The nationwide project, which is being held in partnership with the University of Oxford, aims to preserve stories fading from living memory by recording them in a digital archive.
Fiona Hendrie works at Edinburgh University and has been looking out old pictures of her grandfather ahead of collection day.
She will be interviewed by a volunteer who will ask about her grandfather’s involvement in the war.
Fiona said: “I didn’t actually know my grandfather, he passed away before I was born, so I’ve learnt about his experiences during the war through my auntie and my dad, so it’s been really interesting to pull all the old photo albums out.
“He was a train painter by trade and he was conscripted into the RAF and sent down to join 617 squadron, who then became more commonly known as the Dam Busters.
“As a train painter he was ground crew and his title was a plane fitter. He had quite an artistic flair so one of the things he did was paint the nose cones of the planes with cartoons to represent the pilots who were flying them.”
As well as their memories, people are being encouraged to bring any artefacts they may have at home from the war, such as an old helmet, a ration book or even a can of dried eggs.
The Museums of Galleries Edinburgh have provided a memory box of artefacts for people to view on the day.
Events like the one at University of Edinburgh’s Rainy Hall are happening all across the country – with all of the information to be collated in a digital archive.
Eden Swimer, a fourth-year history student at the University of Edinburgh, said: “This will all go to the University of Oxford who are, from collection days across the country, going to compile everything into an archive and from next summer this archive will be uploaded and it’ll be free to access for anybody.”

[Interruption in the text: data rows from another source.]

Ti 8.474 1.695 8.351
Ti 1.61 2.599 8.354
Ti 5.976 3.399 8.358
Ti 10.143 4.256 8.35
Ti 3.381 5.129 8.36
Ti 7.629 5.938 8.351
Ti 0.834 6.784 8.351
Ti 5.097 7.621 8.351
Ti 9.318 8.467 8.351
Ti 2.551 9.276 8.36
Ti 6.804 10.149 8.35
Ti 10.971 11.006 8.358
C 2.122 0.427 8.504
C 6.378 1.261 8.471
C 10.569 2.128 8.471
C 3.81 2.962 8.504
C 8.042 3.816 8.465
C 1.251 4.678 8.471
C 5.511 5.512 8.472
C 9.739 6.359 8.466
C 2.966 7.202 8.464
C 7.208 8.046 8.466
C 0.421 8.893 8.472
C 4.68 9.727 8.471
C 8.906 10.589 8.465
Mo 2.382 0.802 10.416
Mo 3.549 2.587 10.416

A slab (C52Mo3Ti52), relaxed in r2SCAN+rVV10 with the first 52 atoms held:
107
Lattice="11.0156 0 0 0 11.0156 0 0 0 25" pbc="T T F"
C 0 0 2
Ti 2.118 0.424 2
C 4.237 0.847 2
Ti 6.355 1.271 2
C 8.474 1.695 2
Ti 10.592 2.118 2
C 1.695 2.542 2
Ti 3.813 2.966 2
C 5.932 3.389 2
Ti 8.05 3.813 2
C 10.168 4.237 2
Ti 1.271 4.66 2
C 3.389 5.084 2
Ti 5.508 5.508 2
C 7.626 5.932 2
Ti 9.745 6.355 2
C 0.847 6.779 2
Ti 2.966 7.202 2
C 5.084 7.626 2
Ti 7.202 8.05 2
C 9.321 8.474 2
Ti 0.424 8.897 2
C 2.542 9.321 2
Ti 4.66 9.745 2
C 6.779 10.168 2
Ti 8.897 10.592 2
Ti 0 0 4.16
C 2.118 0.424 4.16
Ti 4.237 0.847 4.16
C 6.355 1.271 4.16
Ti 8.474 1.695 4.16
C 10.592 2.118 4.16
Ti 1.695 2.542 4.16
C 3.813 2.966 4.16
Ti 5.932 3.389 4.16
C 8.05 3.813 4.16
Ti 10.168 4.237 4.16
C 1.271 4.66 4.16
Ti 3.389 5.084 4.16
C 5.508 5.508 4.16
Ti 7.626 5.932 4.16
C 9.745 6.355 4.16
Ti 0.847 6.779 4.16
C 2.966 7.202 4.16
Ti 5.084 7.626 4.16
C 7.202 8.05 4.16
Ti 9.321 8.474 4.16
C 0.424 8.897 4.16
Ti 2.542 9.321 4.16
C 4.66 9.745 4.16
Ti 6.779 10.168 4.16
C 8.897 10.592 4.16
C 10.168 4.241 6.235
C 0 -0.001 6.331
Ti 2.127 0.425 6.289
C 4.237 0.848 6.32
Ti 6.352 1.264 6.293
C 8.466 1.679 6.327
Ti 10.591 2.102 6.284
Ti 3.801 2.974 6.299
C 5.926 3.39 6.338
Ti 8.033 3.804 6.286
Ti 1.262 4.666 6.279
C 3.38 5.09 6.347
Ti 5.503 5.512 6.293
Ti 9.748 6.348 6.269
C 0.846 6.779 6.326
Ti 2.983 7.21 6.284
C 5.085 7.626 6.322
Ti 7.212 8.046 6.304
C 9.326 8.459 6.347
Ti 0.424 8.904 6.282
C 2.55 9.333 6.314
Ti 4.664 9.747 6.286
C 6.782 10.165 6.325
Ti 8.891 10.588 6.292
C 1.697 2.551 6.353
C 7.628 5.932 6.354
Ti 10.114 4.15 8.255
Ti 4.247 0.838 8.393
Ti 8.419 1.613 8.434
Ti 1.753 2.515 8.43
Ti 5.872 3.373 8.392
Ti 3.405 5.118 8.435
Ti 7.564 5.973 8.434
Ti 0.933 6.893 8.368
Ti 5.081 7.647 8.394
Ti 9.327 8.497 8.436
Ti 2.571 9.35 8.383
Ti 6.765 10.149 8.395
Ti 0.015 10.966 8.388
C 2.125 0.44 8.52
C 6.339 1.252 8.515
C 3.811 2.971 8.508
C 5.499 5.517 8.533
C 2.98 7.229 8.494
C 7.204 8.038 8.508
C 0.445 8.924 8.49
C 4.666 9.745 8.504
C 8.897 10.55 8.528
C 10.599 2.102 8.558
C 8.03 3.809 8.563
C 1.224 4.745 8.815
C 9.841 6.34 8.858
Mo 10.762 5.156 10.245
Mo 10.319 2.478 10.503
Mo 8.507 3.699 10.506

A slab (C52Mo3Ti52, net moment 1.1 μB), relaxed in r2SCAN+rVV10 with the first 52 atoms held:
107
Lattice="11.0156 0 0 0 11.0156 0 0 0 25" pbc="T T F"
C 0 0 2
Ti 2.118 0.424 2
C 4.237 0.847 2
Ti 6.355 1.271 2
C 8.474 1.695 2
Ti 10.592 2.118 2
C 1.695 2.542 2
Ti 3.813 2.966 2
C 5.932 3.389 2
Ti 8.05 3.813 2
C 10.168 4.237 2
Ti 1.271 4.66 2
C 3.389 5.084 2
Ti 5.508 5.508 2
C 7.626 5.932 2
Ti 9.745 6.355 2
C 0.847 6.779 2
Ti 2.966 7.202 2
C 5.084 7.626 2
Ti 7.202 8.05 2
C 9.321 8.474 2
Ti 0.424 8.897 2
C 2.542 9.321 2
Ti 4.66 9.745 2
C 6.779 10.168 2
Ti 8.897 10.592 2
Ti 0 0 4.16
C 2.118 0.424 4.16
Ti 4.237 0.847 4.16
C 6.355 1.271 4.16
Ti 8.474 1.695 4.16
C 10.592 2.118 4.16
Ti 1.695 2.542 4.16
C 3.813 2.966 4.16
Ti 5.932 3.389 4.16
C 8.05 3.813 4.16
Ti 10.168 4.237 4.16
C 1.271 4.66 4.16
Ti 3.389 5.084 4.16
C 5.508 5.508 4.16
Ti 7.626 5.932 4.16
C 9.745 6.355 4.16
Ti 0.847 6.779 4.16
C 2.966 7.202 4.16
Ti 5.084 7.626 4.16
C 7.202 8.05 4.16
Ti 9.321 8.474 4.16
C 0.424 8.897 4.16
Ti 2.542 9.321 4.16
C 4.66 9.745 4.16
Ti 6.779 10.168 4.16
C 8.897 10.592 4.16
Ti 8.048 3.812 6.195
C 0 0.001 6.334
Ti 2.123 0.419 6.288
C 4.239 0.845 6.323
Ti 6.356 1.279 6.303
Ti 10.586 2.122 6.301
C 1.701 2.538 6.34
Ti 3.809 2.96 6.285
C 10.164 4.235 6.266
Ti 1.285 4.664 6.288
C 3.389 5.085 6.334
Ti 5.517 5.5 6.302
Ti 9.739 6.351 6.302
C 0.846 6.787 6.34
Ti 2.971 7.208 6.287
C 5.08 7.625 6.323
Ti 7.196 8.055 6.288
C 9.316 8.476 6.335
Ti 0.427 8.896 6.286
C 2.543 9.322 6.318
Ti 4.661 9.745 6.286
C 6.775 10.165 6.324
Ti 8.894 10.592 6.286
C 8.468 1.705 6.353
C 5.938 3.388 6.35
C 7.624 5.918 6.354
Ti 10.242 4.25 8.301
Ti 4.235 0.812 8.391
Ti 8.43 1.584 8.431
Ti 1.751 2.488 8.415
Ti 5.809 3.356 8.439
Ti 3.413 5.11 8.391
Ti 7.545 6.019 8.433
Ti 0.881 6.848 8.413
Ti 5.06 7.642 8.391
Ti 9.306 8.528 8.394
Ti 2.553 9.327 8.39
Ti 6.749 10.152 8.393
Ti 0.025 10.968 8.392
C 2.131 0.419 8.507
C 6.366 1.289 8.532
C 3.841 2.96 8.519
C 5.517 5.489 8.532
C 2.97 7.213 8.516
C 7.195 8.033 8.513
C 0.428 8.913 8.504
C 4.665 9.746 8.506
C 8.883 10.602 8.511
C 10.596 2.091 8.598
C 1.284 4.663 8.581
C 9.735 6.385 8.601
C 8.641 3.931 9.88
Mo 10.196 2.801 10.43
Mo 9.642 5.571 10.432
Mo 0.736 4.553 10.56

Lorna Campbell, manager of Their Finest Hour collection day at the University of Edinburgh said: “We have a sort of fixed idea of what a historical event is – there’s the authorised version of history but that only ever tells half of the story and we really do believe that it’s important to collect everybody’s stories of their experience of these pivotal events in world history.
“So, it’s not just the stories of the service personnel’s who were on the front lines, it’s also the stories of the women who worked at home and what their experience of the war is.”
The University is keen for as many people as possible to come along on Saturday but those who can’t make it can also share their stories through Their Finest Hour website.